Toasted Coconut Chocolate Banana Bread recipe
i am baker

Toasted Coconut Chocolate Banana Bread is triple chocolate banana bread baked and topped with a salted caramel coconut glaze.

Ingredients

2 cups (250 g) all-purpose flour
½ cup (59 g) cocoa powder
1¼ teaspoon baking soda
½ teaspoon kosher salt
⅓ cup (73 g) vegetable oil
1 cup (200 g) light brown sugar, (packed)
2 large eggs, (room temperature)
⅓ cup (77 g) sour cream, (room temperature)
3 ripe bananas, (mashed (approximately 1¼ cups))
½ cup (84 g) milk chocolate chips
½ cup (84 g) semi-sweet chocolate chips
1 cup (93 g) sweetened shredded coconut
¾ cup (246 g) caramel sundae syrup
¼ teaspoon kosher salt

Method

1
Preheat oven to 350°F. Prepare a 9x5-inch loaf pan by spraying with nonstick spray.
2
In a large bowl, whisk together the flour, cocoa powder, baking soda, and salt.
3
In a separate bowl, add the oil and brown sugar.
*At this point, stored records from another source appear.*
1. reaction TiCpCl3* → TiCl3* + (Cp)* on Al-terminated γ-TiAl(110): harmonic transition-state theory on r2SCAN+rVV10//rev-vdW-DF2 (remark: the same calculation in rev-vdW-DF2 missed its lab check on barriers; the energy of spin polarization is rev-vdW-DF2's; DFT didn't follow the whole path; the saddle is mainly another motion than the bond's breaking; the slab's lower magnetic state isn't used) base-10 logarithm of the forward reaction rate constant in s⁻¹ at 200 °C 1.5, base-10 logarithm of the forward reaction rate constant in s⁻¹ at 300 °C 3.3, base-10 logarithm of the forward reaction rate constant in s⁻¹ at 400 °C 4.6, log10 of the backward rate constant in site⁻¹ s⁻¹ at 300 °C and unit coverages 0.0, log10 of the reactive sticking coefficient at 300 °C -6.0
2. amorphous Si3N4 surface with 4.3 NH2 nm⁻² and 4.3 NH nm⁻², reaction [C8H17O3P]H* + RuO4 → [C8H17O3P]ORuO2(OH)* at a full inhibitor layer of octylphosphonic acid (bound by OctPO3H2 + NH2* → PC8H18O3* + NH3; 4.3 per nm²), in-plane cell area 1.16 nm², pressure of the gas 10 Pa: transition-state theory on rev-vdW-DF2//r2SCAN+rVV10 (remark: not checked against measurements; its edge-sharing tetrahedra may be unusually reactive; one patch of a glass that a learned potential made; the slab has a lower form; with estimated vibrations) Arrhenius activation energy Ea with the adsorbed state as initial state, T = 250 °C 0.84 eV, log10 of the surface reaction rate constant relative to the adsorbed state, k in s⁻¹, T = 250 °C 4.2, lg(k_rev/s⁻¹), T = 250 °C -4.8, log10 γ (γ = reaction probability per collision) at 250 °C -9.5
3. Cu2O(100) with 5.6 bridging OH per nm² (a model of copper's native oxide), aniline adsorbed, 1.43 nm² cell, gas at 10 Pa: transition-state theory on optB88-vdW//r2SCAN+rVV10 (remark: not checked against measurements) log10 of the equilibrium site occupancy (fraction of sites) by the intact molecule at 250 °C, neglecting reactions -5.3
4. Ru(0001)-(2×2) with 0.25 ML of O in hcp sites, intact adsorbed RuO4, θ = 0.99 nm⁻²: r2SCAN on r2SCAN+rVV10 geometries (remark: partly dissociated, with a bond stretched by over 18%; at best metastable, as a reacted form is lower) work function Φ of the adsorbate/substrate system 5.65 eV
5. the reaction SiBr2I* → SiBr2* + I* on Si-terminated Mo3Si(110): harmonic transition-state theory on rev-vdW-DF2 (remark: this method missed its lab check on barriers) base-10 logarithm of the forward reaction rate constant in s⁻¹ at 200 °C 11.3, base-10 logarithm of the forward reaction rate constant in s⁻¹ at 300 °C 11.6, base-10 logarithm of the forward reaction rate constant in s⁻¹ at 400 °C 11.7, log10 of the backward rate constant in site⁻¹ s⁻¹ at 300 °C and unit coverages 11.7
6. initially bare TiN(100), after adsorbing 5.6 O per nm², reaction 1/2 O2(g) → O(surface), 0.71 nm² cell: r2SCAN+rVV10 (remark: not checked against measurements; a rebuilt layer, which a real surface needn't reach) average reaction energy from zero to this coverage -3.48 eV, incremental reaction energy, averaged from 2.8 per nm² up to this coverage -3.83 eV
7. monoclinic HfO2 [P21/c], interstitial Mo, net spin 1 μB at charge +3 and 2 μB at charge +2, in a metastable form at charge +2: DD-r2SCAN (remark: a lower electronic state was found; such values missed their lab check) vertical emission energy for radiative electron capture at charge state +3 1.58 eV, vertical electron photoionization energy of the defect in charge state +2 4.48 eV
8. clean Si(100)-p(2×2) surface with asymmetric dimers, C atom (bonded to H, 2 C and Co; one of 4 alike) of intact adsorbed CoCp(CO)2, θ = 0.85 nm⁻²: r2SCAN+rVV10 (remark: partly dissociated, with a bond stretched by over 18%) interatomic distance between bonded C and H atoms 1.08 Å, d_min(C–C) 1.43 Å, longest C–C bond 1.53 Å, interatomic distance between bonded C and Co atoms 2.08 Å, Δz above the uppermost heavy atom of the adsorbate-free surface 2.2 Å
9. gas-phase dissociative electron attachment e⁻ + InCl2(OtBu) → InCl2 + OtBu⁻: ωB97M-V//ωB97X-D3(BJ) (remark: not checked against measurements) thermodynamic threshold energy at 0 K 1.27 eV
10. initially bare Al(110), after adsorbing 4.4 O per nm², 0.90 nm² cell: r2SCAN+rVV10 (remark: a rebuilt layer, which a real surface needn't reach) number of broken back bonds per cell 13
11. non-crystalline InGaZnO4 formed by cooling at 3 kelvin per picosecond, O atom (neighbours Ga at 1.87 Å (which has 4 O), Zn at 1.89 Å (4 O), Zn at 1.94 Å (4 O); 2.39 Å from the defect) at interstitial H (charge 0; as H on metal; nearest metals Zn at 1.8 Å, Ga at 2.2 Å, Zn at 2.4 Å, Zn at 2.6 Å and Ga at 2.7 Å): HSE06 on r2SCAN geometries (remark: a learned potential made the glass; this form is never the stable one in HSE06) ¹⁷O isotropic hyperfine coupling constant -22.4 MHz, principal ¹⁷O HFCC (smallest in magnitude) 1.6 MHz, principal ¹⁷O HFCC (middle in magnitude) 2.1 MHz, ¹⁷O hyperfine principal value (largest in magnitude) -70.8 MHz
12. chlorine-covered silicon (001) 2×1 surface, reaction P(SiH3)3(g) + Cl* → P(SiH3)2* + SiH3Cl(g) (exchange with a surface group; the two bonds swap partners) at a surface Ge atom next to Ge, 2.36 nm² simulation cell: r2SCAN+rVV10 (remark: not checked against measurements) activation barrier relative to the adsorbed state 0.97 eV, ΔE‡ measured from the infinitely separated reactants 0.66 eV, ΔE‡_rev (adsorbed products) 0.63 eV
13. beta-Ga2O3 [C2/m], technetium atom occupying a gallium lattice site, 6-fold O-coordinated Ga site, mean distance 2.00 Å, total magnetic moment 2 μB for q = +2 and 3 μB for q = +1: DD-r2SCAN (remark: such values missed their lab check) vertical emission energy for radiative electron capture at charge state +2 3.24 eV, vertical electron photoionization energy of the defect in charge state +1 5.29 eV
14. orthorhombic Ta3N5, Co_i center: r2SCAN with HSE06 band edges (remark: a lower state may be missing; less sure for a partly filled d or f shell; a charge may not be stable) (4+/3+) thermodynamic transition level above the valence band edge 0.18 eV, (4+/3+) thermodynamic transition level below the conduction band edge 2.09 eV, (3+/2+) thermodynamic transition level above the valence band edge 0.42 eV, (3+/2+) thermodynamic transition level below the conduction band edge 1.85 eV
15. isolated system of one neutral helium atom and one neutral rhodium atom, lowest state found, E(AB) − E(A) − E(B): scalar-relativistic r2SCAN (remark: not checked against measurements) interaction energy ΔE_int at 0.3 Å 799.7 eV, interaction energy ΔE_int at 0.35 Å 557.7 eV, interaction energy ΔE_int at 0.4 Å 393.9 eV, interaction energy ΔE_int at 0.45 Å 282.0 eV, interaction energy ΔE_int at 0.5 Å 205.0 eV, interaction energy ΔE_int at 0.6 Å 113.3 eV
16. Fe (single atom) / free-standing pristine 1L InSe: rev-vdW-DF2 on r2SCAN+rVV10 geometries (remark: not checked against measurements; may not be converged; assumes that the spin changes freely) trans-sheet penetration energy barrier measured from the deepest adsorption or binding site 1.11 eV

Whisk to combine. Mix in the eggs and sour cream.
4
To the flour mixture, add the chocolate chips, the oil mixture, and the mashed bananas. Mix just until combined.
5
Pour the batter into the prepared loaf pan. Bake for 60 minutes. After 60 minutes, tent the bread with aluminum foil and bake for an additional 20 minutes. The bread is done when an inserted toothpick comes out with a few crumbs, but no wet batter.
6
Remove the bread from the oven and let cool in the pan as you prepare the coconut topping.
7
As the bread is cooling, toast coconut by adding it to a skillet over medium-low heat for 4-6 minutes, stirring frequently until lightly browned. Let it cool slightly.
8
Mix the toasted coconut with caramel syrup and kosher salt. Spread over loaf, cut, and serve.